======== TEXT PASSAGE
Corporate

Corporate law 101s: capital contributions into UK companies

Published on 24th Mar 2017

Capital contributions are a bit of an oddity to an English company lawyer. Neither equity nor debt, they aren’t recognised in the Companies Act 2006 (which sets out the legal framework in which UK companies operate), nor do they benefit from a clear statement of their legal character in case law.

Nevertheless, we see them with increasing frequency in our corporate practice – not least because overseas jurisdictions (especially the US) are much more comfortable with them from a legal perspective and use them frequently, especially in the context of intra-group funding arrangements. So, understanding their essential characteristics in a UK context is key.

So what is a capital contribution?

A capital contribution is an agreement by one or more of a company’s members to introduce new capital into a company without taking shares in return or creating a debt. So think of them as a gift (accounting guidance equates the two), or even more aptly in a group context, pocket money for a child – part of a weary parent’s overall investment in their offspring which is given with no expectation of repayment.

The Privy Council (essentially the Supreme Court for the UK’s overseas territories and Crown dependencies, and some Commonwealth countries) went some way to establishing the legal basis of capital contributions in the 2000 case of Kellar v Williams. The court held “If the shareholders of a company agree to increase its capital without a formal allocation of shares that capital will become like the share premium part of the owner’s equity and there is nothing [in law]… to render their agreement ineffective“.
================
→ DESCRIPTION OF THE TASK:
Using the article on capital contributions into UK companies, answer the following:
(a) On what date was it published?
(b) Which act does it say does not recognize capital contributions?
(c) In which case, and in what year, did the Privy Council go some way to establishing their legal basis?
======== MATERIAL SHOWN
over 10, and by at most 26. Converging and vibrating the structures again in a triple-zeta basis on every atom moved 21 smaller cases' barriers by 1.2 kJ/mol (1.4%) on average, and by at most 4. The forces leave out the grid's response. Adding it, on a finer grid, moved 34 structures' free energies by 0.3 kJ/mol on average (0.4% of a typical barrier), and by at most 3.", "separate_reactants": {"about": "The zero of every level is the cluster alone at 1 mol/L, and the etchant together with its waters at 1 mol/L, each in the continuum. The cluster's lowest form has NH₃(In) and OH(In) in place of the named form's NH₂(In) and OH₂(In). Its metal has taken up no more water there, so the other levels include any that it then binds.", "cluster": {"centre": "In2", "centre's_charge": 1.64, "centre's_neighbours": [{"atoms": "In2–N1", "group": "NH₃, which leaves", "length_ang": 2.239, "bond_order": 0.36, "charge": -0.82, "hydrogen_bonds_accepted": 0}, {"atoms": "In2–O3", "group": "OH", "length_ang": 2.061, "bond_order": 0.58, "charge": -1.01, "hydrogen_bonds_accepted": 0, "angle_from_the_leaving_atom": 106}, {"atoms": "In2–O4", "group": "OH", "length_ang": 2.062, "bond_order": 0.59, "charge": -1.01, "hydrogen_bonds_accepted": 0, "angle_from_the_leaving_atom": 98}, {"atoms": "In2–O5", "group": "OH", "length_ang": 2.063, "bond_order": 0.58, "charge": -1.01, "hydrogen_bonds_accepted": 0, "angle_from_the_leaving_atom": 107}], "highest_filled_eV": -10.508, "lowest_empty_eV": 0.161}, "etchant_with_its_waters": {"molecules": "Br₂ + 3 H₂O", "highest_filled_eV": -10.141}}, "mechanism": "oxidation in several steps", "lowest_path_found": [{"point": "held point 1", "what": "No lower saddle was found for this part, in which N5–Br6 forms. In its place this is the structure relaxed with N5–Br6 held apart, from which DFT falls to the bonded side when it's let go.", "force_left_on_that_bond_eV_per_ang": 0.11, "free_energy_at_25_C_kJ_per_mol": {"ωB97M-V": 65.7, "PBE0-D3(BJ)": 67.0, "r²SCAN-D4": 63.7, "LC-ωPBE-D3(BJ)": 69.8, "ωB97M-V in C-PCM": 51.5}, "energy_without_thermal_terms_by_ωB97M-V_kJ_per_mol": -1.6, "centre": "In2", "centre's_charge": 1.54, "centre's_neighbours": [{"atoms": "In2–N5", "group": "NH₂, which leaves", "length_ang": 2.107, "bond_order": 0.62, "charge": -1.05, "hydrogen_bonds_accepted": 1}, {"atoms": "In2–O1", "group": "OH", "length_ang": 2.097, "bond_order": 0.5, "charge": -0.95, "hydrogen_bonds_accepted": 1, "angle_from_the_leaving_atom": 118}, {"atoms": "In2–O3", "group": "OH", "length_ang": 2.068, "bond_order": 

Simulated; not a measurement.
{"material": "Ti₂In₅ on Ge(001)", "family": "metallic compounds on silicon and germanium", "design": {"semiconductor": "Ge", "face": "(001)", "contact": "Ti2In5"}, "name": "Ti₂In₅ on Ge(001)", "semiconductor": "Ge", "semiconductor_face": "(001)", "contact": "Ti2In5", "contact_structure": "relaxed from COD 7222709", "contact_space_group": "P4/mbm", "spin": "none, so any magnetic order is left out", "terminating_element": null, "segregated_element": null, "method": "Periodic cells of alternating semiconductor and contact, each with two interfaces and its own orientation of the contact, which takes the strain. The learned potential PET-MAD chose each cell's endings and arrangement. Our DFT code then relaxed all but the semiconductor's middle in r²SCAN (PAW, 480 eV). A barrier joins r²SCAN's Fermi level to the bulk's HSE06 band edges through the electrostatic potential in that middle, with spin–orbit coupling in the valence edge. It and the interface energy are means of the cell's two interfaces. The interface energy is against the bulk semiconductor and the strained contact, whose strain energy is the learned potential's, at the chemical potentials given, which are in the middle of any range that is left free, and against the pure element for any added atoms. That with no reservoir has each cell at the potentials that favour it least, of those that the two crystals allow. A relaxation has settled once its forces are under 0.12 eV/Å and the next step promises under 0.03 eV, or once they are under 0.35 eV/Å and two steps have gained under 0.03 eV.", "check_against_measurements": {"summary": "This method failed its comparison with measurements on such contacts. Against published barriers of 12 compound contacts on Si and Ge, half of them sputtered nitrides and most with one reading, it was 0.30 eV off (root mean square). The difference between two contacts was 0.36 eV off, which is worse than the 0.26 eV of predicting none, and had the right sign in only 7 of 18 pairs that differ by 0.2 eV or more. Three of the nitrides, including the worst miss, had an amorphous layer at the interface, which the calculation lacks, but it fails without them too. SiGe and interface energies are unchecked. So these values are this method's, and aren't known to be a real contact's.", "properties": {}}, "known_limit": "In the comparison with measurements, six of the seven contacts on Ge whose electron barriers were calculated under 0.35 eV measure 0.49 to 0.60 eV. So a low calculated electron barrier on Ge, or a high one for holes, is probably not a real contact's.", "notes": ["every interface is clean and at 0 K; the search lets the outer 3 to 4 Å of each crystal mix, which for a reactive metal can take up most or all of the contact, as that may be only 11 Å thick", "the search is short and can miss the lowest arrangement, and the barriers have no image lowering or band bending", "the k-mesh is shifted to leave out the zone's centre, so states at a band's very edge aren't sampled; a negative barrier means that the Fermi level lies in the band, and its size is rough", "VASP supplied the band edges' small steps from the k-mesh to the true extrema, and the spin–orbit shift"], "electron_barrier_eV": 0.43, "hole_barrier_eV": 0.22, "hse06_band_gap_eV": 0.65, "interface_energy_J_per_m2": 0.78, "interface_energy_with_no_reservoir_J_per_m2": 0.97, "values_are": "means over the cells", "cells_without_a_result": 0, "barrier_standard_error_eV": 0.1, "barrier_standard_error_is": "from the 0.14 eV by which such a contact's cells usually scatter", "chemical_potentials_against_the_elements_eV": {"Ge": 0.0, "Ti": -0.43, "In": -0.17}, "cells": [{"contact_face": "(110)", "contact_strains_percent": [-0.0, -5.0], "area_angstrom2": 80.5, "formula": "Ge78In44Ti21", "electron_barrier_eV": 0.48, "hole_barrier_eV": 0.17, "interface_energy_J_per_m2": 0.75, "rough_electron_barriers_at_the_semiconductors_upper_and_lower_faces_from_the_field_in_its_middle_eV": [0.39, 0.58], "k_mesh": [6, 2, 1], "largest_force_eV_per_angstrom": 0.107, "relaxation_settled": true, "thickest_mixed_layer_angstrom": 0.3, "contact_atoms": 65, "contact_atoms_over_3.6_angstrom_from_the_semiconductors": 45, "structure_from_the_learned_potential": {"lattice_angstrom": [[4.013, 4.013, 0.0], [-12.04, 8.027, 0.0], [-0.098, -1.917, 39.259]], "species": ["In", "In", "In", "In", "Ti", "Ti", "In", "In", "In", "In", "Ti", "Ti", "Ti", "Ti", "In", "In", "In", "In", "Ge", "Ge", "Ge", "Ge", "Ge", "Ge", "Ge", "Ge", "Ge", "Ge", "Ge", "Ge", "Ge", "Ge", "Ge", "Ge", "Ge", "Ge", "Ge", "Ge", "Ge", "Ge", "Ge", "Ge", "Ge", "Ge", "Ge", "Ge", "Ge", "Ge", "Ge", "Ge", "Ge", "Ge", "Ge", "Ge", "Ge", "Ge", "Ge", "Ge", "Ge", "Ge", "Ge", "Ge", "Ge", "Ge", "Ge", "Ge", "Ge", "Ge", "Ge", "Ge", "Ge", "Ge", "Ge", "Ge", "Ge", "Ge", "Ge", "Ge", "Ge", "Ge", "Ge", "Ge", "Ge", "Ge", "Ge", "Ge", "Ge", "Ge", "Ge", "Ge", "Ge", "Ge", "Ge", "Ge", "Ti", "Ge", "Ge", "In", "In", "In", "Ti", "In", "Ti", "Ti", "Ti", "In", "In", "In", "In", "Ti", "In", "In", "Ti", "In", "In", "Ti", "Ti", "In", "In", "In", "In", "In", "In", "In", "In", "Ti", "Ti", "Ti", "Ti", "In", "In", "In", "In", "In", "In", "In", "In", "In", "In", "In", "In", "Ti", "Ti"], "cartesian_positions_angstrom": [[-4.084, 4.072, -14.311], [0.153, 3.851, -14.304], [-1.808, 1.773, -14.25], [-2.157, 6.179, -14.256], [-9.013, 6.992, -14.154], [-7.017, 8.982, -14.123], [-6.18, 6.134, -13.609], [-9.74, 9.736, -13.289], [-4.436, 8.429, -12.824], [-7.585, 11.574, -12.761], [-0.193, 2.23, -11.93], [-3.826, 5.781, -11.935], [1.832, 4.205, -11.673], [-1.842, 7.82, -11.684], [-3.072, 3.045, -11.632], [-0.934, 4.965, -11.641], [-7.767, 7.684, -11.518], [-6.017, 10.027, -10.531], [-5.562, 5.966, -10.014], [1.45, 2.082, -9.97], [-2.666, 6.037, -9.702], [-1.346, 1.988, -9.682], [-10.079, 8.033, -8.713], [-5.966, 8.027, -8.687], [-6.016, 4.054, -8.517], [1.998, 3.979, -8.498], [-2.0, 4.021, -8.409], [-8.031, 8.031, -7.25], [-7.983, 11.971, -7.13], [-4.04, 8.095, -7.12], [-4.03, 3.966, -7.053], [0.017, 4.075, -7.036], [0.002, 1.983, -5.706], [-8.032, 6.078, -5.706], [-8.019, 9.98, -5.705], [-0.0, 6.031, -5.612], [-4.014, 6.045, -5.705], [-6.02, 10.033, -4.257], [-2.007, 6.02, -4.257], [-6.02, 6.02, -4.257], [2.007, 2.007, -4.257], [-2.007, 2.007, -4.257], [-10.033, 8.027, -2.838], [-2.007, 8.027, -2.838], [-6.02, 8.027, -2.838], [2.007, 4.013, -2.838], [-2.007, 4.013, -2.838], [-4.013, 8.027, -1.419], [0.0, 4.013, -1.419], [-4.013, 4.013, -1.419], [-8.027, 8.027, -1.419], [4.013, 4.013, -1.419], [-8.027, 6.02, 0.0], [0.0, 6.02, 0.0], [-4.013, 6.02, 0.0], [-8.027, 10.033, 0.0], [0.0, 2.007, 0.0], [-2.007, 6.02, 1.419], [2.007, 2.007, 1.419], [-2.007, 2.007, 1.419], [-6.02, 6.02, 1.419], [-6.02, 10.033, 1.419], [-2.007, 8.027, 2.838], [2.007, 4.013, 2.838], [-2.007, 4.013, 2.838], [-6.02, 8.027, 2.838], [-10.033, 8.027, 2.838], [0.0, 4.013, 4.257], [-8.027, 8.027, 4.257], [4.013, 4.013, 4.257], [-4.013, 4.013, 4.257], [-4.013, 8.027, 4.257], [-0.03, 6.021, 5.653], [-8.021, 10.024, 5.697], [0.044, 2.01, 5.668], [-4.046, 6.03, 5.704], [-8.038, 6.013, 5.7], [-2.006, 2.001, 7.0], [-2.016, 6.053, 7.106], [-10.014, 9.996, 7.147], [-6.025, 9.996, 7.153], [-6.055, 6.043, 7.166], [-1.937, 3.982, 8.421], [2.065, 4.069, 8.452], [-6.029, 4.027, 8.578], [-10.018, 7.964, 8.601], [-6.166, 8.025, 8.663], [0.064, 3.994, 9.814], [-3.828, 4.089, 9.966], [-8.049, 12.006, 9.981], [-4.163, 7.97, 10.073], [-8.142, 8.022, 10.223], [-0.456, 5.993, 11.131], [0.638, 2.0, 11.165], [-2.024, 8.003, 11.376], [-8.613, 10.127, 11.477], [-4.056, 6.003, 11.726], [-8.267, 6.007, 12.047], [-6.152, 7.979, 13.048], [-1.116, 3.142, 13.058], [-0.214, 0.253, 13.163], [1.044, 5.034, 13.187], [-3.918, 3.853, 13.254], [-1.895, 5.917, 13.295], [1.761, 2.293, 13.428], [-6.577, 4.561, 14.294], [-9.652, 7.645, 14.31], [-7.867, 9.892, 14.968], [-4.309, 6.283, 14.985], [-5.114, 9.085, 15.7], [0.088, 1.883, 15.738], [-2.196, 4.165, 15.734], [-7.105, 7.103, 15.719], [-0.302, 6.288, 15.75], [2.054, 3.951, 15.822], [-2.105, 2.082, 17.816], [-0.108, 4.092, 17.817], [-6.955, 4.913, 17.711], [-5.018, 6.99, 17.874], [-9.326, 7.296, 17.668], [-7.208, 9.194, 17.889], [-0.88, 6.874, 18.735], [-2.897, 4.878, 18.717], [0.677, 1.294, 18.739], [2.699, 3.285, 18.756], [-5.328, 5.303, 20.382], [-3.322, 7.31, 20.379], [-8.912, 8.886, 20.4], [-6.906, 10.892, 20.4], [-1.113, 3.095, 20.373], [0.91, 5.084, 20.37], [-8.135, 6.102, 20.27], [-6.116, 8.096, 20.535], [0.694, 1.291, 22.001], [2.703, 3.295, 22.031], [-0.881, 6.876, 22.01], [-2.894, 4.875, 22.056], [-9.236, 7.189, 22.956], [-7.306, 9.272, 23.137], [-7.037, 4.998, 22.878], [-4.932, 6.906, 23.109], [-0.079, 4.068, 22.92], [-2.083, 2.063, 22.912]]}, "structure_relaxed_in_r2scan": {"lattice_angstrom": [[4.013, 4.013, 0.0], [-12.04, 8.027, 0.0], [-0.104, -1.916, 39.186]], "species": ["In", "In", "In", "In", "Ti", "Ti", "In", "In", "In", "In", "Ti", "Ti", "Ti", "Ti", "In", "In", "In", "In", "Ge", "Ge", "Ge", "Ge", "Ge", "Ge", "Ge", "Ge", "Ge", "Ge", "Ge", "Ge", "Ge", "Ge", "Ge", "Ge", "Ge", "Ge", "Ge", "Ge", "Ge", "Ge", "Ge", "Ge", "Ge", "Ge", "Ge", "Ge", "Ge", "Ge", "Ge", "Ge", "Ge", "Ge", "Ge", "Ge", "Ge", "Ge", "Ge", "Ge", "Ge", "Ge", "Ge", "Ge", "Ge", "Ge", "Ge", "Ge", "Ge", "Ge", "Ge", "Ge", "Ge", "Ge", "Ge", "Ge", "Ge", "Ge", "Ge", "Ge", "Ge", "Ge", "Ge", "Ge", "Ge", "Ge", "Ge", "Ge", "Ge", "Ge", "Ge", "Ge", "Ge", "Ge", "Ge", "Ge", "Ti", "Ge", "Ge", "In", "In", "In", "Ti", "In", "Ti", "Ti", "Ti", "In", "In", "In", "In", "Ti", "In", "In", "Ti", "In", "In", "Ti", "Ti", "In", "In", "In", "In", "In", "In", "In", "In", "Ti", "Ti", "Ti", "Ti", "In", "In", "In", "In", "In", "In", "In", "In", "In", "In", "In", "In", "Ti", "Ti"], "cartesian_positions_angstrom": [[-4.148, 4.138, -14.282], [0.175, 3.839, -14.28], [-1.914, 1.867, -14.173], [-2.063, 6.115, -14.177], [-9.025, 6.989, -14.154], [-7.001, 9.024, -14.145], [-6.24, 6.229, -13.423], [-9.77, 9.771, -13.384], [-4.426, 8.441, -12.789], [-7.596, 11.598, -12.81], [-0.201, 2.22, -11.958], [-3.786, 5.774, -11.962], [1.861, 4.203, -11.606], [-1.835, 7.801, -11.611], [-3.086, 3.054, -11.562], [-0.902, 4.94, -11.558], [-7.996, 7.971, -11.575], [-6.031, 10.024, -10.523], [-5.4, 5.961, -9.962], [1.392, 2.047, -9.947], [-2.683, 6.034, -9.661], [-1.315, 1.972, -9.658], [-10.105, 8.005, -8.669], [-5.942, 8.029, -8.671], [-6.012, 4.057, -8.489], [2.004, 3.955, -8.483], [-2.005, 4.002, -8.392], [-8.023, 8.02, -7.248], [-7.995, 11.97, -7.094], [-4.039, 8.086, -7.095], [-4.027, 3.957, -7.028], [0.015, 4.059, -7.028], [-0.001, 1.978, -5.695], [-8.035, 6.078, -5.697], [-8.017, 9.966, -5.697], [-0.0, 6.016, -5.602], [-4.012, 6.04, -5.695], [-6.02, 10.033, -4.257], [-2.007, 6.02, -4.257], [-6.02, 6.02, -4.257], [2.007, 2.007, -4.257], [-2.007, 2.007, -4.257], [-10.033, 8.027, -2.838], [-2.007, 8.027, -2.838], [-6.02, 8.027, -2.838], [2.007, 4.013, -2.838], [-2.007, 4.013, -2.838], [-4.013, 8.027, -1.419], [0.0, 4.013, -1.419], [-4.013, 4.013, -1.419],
================
======== MATERIAL SHOWN
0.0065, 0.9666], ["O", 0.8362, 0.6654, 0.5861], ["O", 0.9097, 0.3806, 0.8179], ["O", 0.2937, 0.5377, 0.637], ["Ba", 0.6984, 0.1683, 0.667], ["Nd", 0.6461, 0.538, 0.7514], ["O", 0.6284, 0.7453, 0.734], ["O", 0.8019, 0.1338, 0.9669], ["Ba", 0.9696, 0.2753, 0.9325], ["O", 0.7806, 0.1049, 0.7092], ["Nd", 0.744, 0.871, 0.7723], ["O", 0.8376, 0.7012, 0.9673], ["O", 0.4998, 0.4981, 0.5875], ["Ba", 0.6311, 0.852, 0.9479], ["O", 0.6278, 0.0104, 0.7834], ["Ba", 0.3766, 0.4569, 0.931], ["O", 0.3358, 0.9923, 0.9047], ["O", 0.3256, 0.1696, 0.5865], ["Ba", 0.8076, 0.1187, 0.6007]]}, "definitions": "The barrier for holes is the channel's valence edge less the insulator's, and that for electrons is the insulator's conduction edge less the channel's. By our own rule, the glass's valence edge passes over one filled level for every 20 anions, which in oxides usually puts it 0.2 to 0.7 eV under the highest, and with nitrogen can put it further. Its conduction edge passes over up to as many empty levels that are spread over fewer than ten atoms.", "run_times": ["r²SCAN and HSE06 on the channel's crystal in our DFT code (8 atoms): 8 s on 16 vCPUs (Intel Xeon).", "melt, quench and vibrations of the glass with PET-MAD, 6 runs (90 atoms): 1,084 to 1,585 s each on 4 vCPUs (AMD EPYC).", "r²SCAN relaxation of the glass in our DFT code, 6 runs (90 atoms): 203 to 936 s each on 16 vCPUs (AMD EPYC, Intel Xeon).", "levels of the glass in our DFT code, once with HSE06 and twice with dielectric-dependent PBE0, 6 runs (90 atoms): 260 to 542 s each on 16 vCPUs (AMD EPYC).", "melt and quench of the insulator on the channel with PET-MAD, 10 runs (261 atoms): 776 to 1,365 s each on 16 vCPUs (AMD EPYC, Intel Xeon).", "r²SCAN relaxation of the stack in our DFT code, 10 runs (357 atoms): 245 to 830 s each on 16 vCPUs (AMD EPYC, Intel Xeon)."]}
================
======== MATERIAL SHOWN
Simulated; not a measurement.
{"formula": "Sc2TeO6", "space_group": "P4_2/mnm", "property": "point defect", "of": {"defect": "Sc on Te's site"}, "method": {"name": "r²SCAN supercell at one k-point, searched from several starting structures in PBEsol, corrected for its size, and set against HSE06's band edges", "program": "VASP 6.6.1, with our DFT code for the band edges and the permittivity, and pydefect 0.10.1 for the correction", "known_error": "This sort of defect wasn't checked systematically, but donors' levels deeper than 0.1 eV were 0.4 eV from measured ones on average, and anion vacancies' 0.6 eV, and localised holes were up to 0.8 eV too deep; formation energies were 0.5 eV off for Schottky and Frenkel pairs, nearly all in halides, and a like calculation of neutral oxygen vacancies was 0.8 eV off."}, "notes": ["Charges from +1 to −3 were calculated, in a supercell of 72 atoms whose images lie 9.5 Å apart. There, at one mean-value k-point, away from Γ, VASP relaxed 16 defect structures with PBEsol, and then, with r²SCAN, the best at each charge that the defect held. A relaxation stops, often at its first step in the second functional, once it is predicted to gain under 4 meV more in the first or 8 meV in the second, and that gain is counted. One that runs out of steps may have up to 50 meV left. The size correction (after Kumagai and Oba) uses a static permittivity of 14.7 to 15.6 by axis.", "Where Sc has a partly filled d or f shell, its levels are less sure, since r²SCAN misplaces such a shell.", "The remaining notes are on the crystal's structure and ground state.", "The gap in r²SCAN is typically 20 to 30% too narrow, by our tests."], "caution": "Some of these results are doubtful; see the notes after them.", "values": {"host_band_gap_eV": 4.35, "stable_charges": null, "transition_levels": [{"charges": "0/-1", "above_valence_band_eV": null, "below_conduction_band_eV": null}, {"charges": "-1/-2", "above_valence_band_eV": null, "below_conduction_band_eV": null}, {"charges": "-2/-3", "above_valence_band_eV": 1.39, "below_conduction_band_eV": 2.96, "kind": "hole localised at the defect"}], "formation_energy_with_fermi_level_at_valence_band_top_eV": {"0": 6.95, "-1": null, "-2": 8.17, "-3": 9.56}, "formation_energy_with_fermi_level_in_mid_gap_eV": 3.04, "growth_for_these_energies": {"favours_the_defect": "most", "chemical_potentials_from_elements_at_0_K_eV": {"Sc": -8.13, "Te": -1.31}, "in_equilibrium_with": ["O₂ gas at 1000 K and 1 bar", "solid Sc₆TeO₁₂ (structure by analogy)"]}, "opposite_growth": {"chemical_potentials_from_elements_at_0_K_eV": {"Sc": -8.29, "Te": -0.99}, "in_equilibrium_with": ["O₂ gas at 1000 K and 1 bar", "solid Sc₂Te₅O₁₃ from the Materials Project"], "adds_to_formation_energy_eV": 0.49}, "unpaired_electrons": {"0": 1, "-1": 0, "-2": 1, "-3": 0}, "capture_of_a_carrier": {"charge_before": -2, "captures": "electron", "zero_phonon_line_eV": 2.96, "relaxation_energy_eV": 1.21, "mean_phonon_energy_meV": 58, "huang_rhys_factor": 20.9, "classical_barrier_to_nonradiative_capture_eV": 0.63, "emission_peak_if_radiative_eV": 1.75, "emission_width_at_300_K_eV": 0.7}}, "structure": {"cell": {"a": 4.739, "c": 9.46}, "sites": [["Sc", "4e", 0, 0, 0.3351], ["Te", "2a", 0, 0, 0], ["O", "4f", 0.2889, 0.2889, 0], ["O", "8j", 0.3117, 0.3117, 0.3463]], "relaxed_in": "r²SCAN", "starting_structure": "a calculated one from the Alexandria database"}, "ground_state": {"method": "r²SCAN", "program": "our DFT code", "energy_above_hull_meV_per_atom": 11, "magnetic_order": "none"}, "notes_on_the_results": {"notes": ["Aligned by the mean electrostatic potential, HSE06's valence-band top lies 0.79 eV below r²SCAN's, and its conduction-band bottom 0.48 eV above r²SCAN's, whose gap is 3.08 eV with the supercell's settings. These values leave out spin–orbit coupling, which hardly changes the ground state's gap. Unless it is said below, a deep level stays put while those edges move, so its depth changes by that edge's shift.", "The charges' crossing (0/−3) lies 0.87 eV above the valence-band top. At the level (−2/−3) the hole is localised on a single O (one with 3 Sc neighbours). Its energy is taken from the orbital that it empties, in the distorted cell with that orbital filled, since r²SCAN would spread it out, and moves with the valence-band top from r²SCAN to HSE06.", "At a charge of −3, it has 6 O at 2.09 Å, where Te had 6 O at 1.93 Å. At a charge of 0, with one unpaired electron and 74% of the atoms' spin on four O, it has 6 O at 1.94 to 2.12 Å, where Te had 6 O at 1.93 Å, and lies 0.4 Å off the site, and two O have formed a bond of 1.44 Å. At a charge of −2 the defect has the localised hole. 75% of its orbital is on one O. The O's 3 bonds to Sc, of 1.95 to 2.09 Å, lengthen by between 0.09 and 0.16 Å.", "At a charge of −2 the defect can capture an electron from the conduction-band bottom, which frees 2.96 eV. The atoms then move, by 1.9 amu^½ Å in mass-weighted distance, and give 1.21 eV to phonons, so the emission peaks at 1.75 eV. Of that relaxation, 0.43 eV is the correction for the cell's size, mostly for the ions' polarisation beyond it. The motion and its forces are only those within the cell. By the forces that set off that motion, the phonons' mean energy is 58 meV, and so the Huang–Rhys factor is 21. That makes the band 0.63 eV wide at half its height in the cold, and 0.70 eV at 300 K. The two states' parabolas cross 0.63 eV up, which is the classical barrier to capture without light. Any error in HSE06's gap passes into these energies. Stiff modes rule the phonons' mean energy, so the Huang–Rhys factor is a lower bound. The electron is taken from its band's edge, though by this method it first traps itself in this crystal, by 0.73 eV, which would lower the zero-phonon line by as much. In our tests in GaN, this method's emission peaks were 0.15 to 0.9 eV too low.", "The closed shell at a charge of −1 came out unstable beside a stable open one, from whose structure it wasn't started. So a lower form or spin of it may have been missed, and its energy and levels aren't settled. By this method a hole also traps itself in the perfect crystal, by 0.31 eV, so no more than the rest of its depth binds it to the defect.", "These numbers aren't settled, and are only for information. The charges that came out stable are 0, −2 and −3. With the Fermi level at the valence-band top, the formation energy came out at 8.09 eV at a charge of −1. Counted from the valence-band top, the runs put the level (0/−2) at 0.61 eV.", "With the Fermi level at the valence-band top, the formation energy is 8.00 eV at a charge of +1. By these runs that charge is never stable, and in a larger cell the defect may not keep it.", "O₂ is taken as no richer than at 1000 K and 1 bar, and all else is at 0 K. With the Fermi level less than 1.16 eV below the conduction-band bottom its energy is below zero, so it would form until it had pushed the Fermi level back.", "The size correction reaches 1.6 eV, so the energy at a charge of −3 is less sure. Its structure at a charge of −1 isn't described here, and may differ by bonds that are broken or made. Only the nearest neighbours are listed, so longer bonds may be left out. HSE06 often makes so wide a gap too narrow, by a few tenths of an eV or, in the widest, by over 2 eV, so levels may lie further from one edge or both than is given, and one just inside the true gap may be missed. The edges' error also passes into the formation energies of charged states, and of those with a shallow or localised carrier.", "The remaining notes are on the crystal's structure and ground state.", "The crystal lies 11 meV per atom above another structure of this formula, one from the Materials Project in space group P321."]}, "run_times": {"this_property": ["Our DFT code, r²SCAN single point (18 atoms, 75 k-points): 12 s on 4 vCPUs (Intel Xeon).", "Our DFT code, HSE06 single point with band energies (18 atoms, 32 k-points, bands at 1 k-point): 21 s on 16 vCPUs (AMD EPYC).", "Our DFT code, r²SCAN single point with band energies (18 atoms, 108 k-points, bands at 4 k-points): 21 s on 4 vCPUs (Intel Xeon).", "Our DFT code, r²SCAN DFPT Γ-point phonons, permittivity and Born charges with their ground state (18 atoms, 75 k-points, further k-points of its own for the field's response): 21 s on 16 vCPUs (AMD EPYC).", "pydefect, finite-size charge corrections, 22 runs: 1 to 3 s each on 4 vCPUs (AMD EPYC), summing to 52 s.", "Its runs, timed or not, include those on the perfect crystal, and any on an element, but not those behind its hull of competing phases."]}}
================
→ SOLUTION TO THE PROBLEM:
(a) 24th Mar 2017
(b) The Companies Act 2006
(c) Kellar v Williams, in 2000